Dynamically allocating and copying an array

I sometimes see code like this:

char* copyStr(char* input) {
  int inputLength;
  char *answer;

  inputLength = strlen(input);

  answer = malloc(inputLength + 1);
  answer = input;

  return answer;
}

People often say this code doesn't work and that this pattern

answer = malloc(inputLength + 1);
answer = input;

makes no sense. Why is it so? To my eye, the code is OK. It allocates the right amount of memory for the answer, and then copies the input to the answer. And it seems to work in my tests, for example

int main()
{
   printf ("%s\n", copyStr("Hello world!"));
}

does what I expect it to do. So what's wrong with it?

Solution

  • To put it simply. This code:

    var = foo();
var = bar();

    is 100% equivalent to this in all1 situations:

    foo();
var = bar();

    Furthermore, if foo() has no side effects, it's 100% equivalent to just the last line:

    // foo(); 
var = bar();

    This goes for ANY function, including malloc. If we for a moment forget what malloc does and just focus on what just have been said, we can quickly realize what's written in the comments in this code:

    answer = malloc(inputLength + 1);
// Here, the variable answer contains the return value from the call to malloc
answer = input;
// Here, it contains the value of input. The old value is overwritten, and
// is - unless you saved it in another variable - permanently lost.
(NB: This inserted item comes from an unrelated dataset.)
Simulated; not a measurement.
{"formula": "TiOBr", "space_group": "Pmmn", "property": "relaxed structure and ground state", "method": {"name": "PBEsol", "program": "dft", "in_general": "The crystal is relaxed with density functional theory in a plane-wave PAW code, using PBEsol, a GGA functional, with spin. DFT starts from a learned potential's guess (PET-MAD or PET-OMat) where that lies near the starting structure, and from the starting structure too where the guess goes far. A few collinear magnetic orders are tried wherever a moment survives, and the relaxation keeps the starting symmetry unless such an order lowers it. All this is at 0 K, for perfectly ordered crystals, without zero-point energy, spin–orbit coupling, a Hubbard U or long-range dispersion forces."}, "values": {"volume_Å3_per_atom": 18.25, "density_g_per_cm3": 4.36, "formation_energy_eV_per_atom": -2.204, "band_gap_eV": 0.0, "magnetic_order": "none"}, "structure": {"origin_choice": 2, "cell": {"a": 3.341, "b": 4.016, "c": 8.162}, "sites": [["Ti", "2a", 0.25, 0.25, 0.0734], ["O", "2b", 0.25, 0.75, 0.0675], ["Br", "2b", 0.25, 0.75, 0.6873]], "relaxed_in": "PBEsol", "starting_structure": "a measured one from the Crystallography Open Database", "before_relaxation": {"space_group": "Pmmn", "origin_choice": 2, "cell": {"a": 3.487, "b": 3.787, "c": 8.529}, "sites": [["Ti", "2a", 0.25, 0.25, 0.1108], ["O", "2b", 0.25, 0.75, 0.055], ["Br", "2b", 0.25, 0.75, 0.672]]}}, "measured": ["Measured at an unlisted temperature: a = 3.487 Å, b = 3.787 Å and c = 8.529 Å (Zeitschrift für anorganische und allgemeine Chemie 387, 137, 1972; COD 1523160). The relaxed volume is 2.8% smaller. In the measured cell, the relaxed fractional coordinates put the farthest atom 0.32 Å from its measured place."], "notes_on_the_results": {"notes": ["Relaxed TiOBr: space group Pmmn, 6 atoms in the primitive cell, 18.25 Å³ per atom, 4.36 g/cm³", "Neighbours: Ti has 4 O (2 at 2.01 and 2 at 2.03 Å) and 2 Br at 2.57 Å [TiO₄Br₂ octahedron, angles 81 to 111°]. O has 4 Ti (2 at 2.01 and 2 at 2.03 Å). Br has 2 Ti at 2.57 Å (81° apart). The shortest Ti–Ti distance is 2.87 Å.", "The strongest bonds, judged by their lengths, form layers, and the shortest contact between those is Br–Br at 4.02 Å.", "DFT ends in this structure both from the starting structure and from a learned potential's guess.", "Formation energy: −2.204 eV per atom, from ω-Ti (space group P6/mmm; PBEsol puts this form 14 meV per atom lower than hcp Ti), O₂ molecules and solid Br₂ (space group Cmce).", "Magnetism: no moments. No lower state came from starting with parallel or opposed spins.", "Band gap (PBEsol): none, so it is a metal. The density of states at the Fermi level, averaged over about 0.1 eV, is 0.55 per eV per atom."]}, "run_times": {"this_calculation": ["PBEsol single point, 14 runs: from 3 s (6 atoms, 80 k-points, spin-polarised) to 7 s (12 atoms, 96 k-points, spin-polarised, light settings) on 4 vCPUs (AMD EPYC), summing to 61 s.", "PBEsol relaxation, 4 runs (6 atoms): from 5 s (144 k-points, 3 steps) to 20 s (144 k-points, spin-polarised, 11 steps) on 4 vCPUs, summing to 55 s.", "PBEsol relaxation (6 atoms, 792 k-points, 9 steps): 18 s on 16 vCPUs (Intel Xeon).", "PBEsol single point with band energies (6 atoms, 400 k-points, bands at 338 k-points): 8 s on 4 vCPUs (AMD EPYC).", "Together these used 13 vCPU-minutes."]}}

    What malloc does really simple. It returns a pointer to a memory block, or a NULL pointer if the allocation failed.2 That's it. What you are doing with a call like ptr = malloc(size) is absolutely nothing more fancy than storing that address in the pointer variable ptr. And pointer variables are in the same way no more fancy than other variables like int or float. An int stores an integer. A pointer stores a memory address. There's no magic here.

    1It's 100% equivalent except you're doing really fancy stuff like reading the variable var with an external program 2malloc(0) can return a non-null pointer, but in practice it does not make a difference since it would be undefined behavior to dereference it, and allocating zero bytes is a pretty pointless (haha, point) operation.